Wednesday morning, I woke to the following message: In collaboration with other Denver-metro districts, all Jeffco Public Schools will be closed today due to ongoing safety concerns.
In short, an 18-year-old woman reportedly obsessed with the Columbine shooting (the 20th anniversary of which is on Saturday) made threats to some local schools, causing a lockdown of a handful of schools on Tuesday, and complete closure of 7 large districts affecting 600,000+ students on Wednesday.
After the message sunk in, I looked outside and gazed upon a beautiful spring day. Birds called in the trees and the sun was rising behind one of the mesa top mountains that frame my town. I thought about my girls who were still blissfully sleeping. This would be much harder to explain than a snow day.
I remember exactly where I was when the news of the Columbine shooting took hold of the country. It was shocking then...the first massive school shooting. Little did we know what would follow, that similar stories would become mere blips on our radar...that due to desensitization and/or the need for self-preservation we would be unable to give each tragic event the emotional energy it deserved.
What do you do when the weight of the world feels too heavy? When the helplessness overcomes you? When your lack of control over outside circumstances tightens like a vice around your chest?
For me, Wednesday required constant practice at being aware of what I do have control over. And despite the hard conversations and troubled state of the world, I wanted to make the surprise day off the memory that stuck with my girls. I couldn't control the outcome of the manhunt, but I could control the outcome of my family's day.
It didn't take long for me to decide to stay off social media and the news. The anger and fear, while wholly justified, was already leading to emotionally-charged posts and disagreements about everything from how much to tell the kids to whether the school closures were warranted to how gun laws needed to change.

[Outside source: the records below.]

Predictions of a model fitted to DFT for real and hypothetical materials (not calculations):

* Si3Ge(112) [P-4m2] [diamond structure (110)]/Si(110) [Fd-3m] heterojunction, coincidence cell 2: ML-r2SCAN+rVV10 with HSE06 band edges valence band offset (Si3Ge relative to Si) 0.23 eV
* P-43n Ag3PO4(100) on Fd-3m Ge(100): ML-r2SCAN+rVV10 with HSE06 band edges valence band offset (Ag3PO4 relative to Ge) -1.59 eV
* SrF2(110) [Fm-3m]/Sr4As2O(001) [I4/mmm] heterojunction: ML-r2SCAN+rVV10 with HSE06 band edges valence band offset (SrF2 relative to Sr4As2O) -6.22 eV
* MgTe2(110) [Pa-3]/Ba2ZnN2(001) [I4/mmm] heterojunction: ML-r2SCAN+rVV10 with HSE06 band edges valence band offset (MgTe2 relative to Ba2ZnN2) -1.07 eV
* TmNiSb(110) [F-43m]/LiF(100) [Fm-3m] heterojunction: ML-r2SCAN+rVV10 with HSE06 band edges (remark: 4f levels left out) valence band offset (TmNiSb relative to LiF) 6.88 eV
* LaAlO3(110) [Pm-3m]/MgTa2O6(100) [P42/mnm] heterojunction: ML-r2SCAN+rVV10 with HSE06 band edges valence band offset (LaAlO3 relative to MgTa2O6) 0.20 eV
* MgO(100) [Fm-3m]/PbTiO3(100) [P4mm] heterojunction: ML-r2SCAN+rVV10 with HSE06 band edges valence band offset (MgO relative to PbTiO3) -0.90 eV
* SrS(100) [Fm-3m]/ZnS(0001)A [P63mc] heterojunction: ML-r2SCAN+rVV10 with HSE06 band edges valence band offset (SrS relative to ZnS) 0.14 eV
* In4Se3(100) [Pnnm]/SrZrO3(100) [Pm-3m] heterojunction, coincidence cell 4: ML-r2SCAN+rVV10 with HSE06 band edges valence band offset (In4Se3 relative to SrZrO3) 2.48 eV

This is not a parenting blog although I was acutely aware of how many decisions I was making about what kind of parent I wanted to be. Likewise, this is not a political post because I am a life coach and this has surpassed any political disagreement. We cannot persuade our way out of this situation. We need a complete and cultural paradigm shift, beyond party lines, beyond us vs them. But Wednesday, with the fear and uncertainty surrounding the situation, I couldn't even think about that. The weight of the world had settled firmly on my shoulders.
As I explained to my children the reason they were not going to school, the weight piled on a bit more. As I considered a threat that would cause the closure of 7 large districts, I felt the weight bear down. When they found the suspect dead from a self-inflicted gun shot wound, I did not feel relief or consolation, just another layer of heavy sadness and confusion.
My husband was not working on Wednesday, and we had planned to attack some long-awaited house projects. I also had a long to-do list for Golden Life Coaching, but with the kids home and the weight of the world settling in, I knew we couldn't just move forward as planned. Projects could wait. Making this day a happy memory could not.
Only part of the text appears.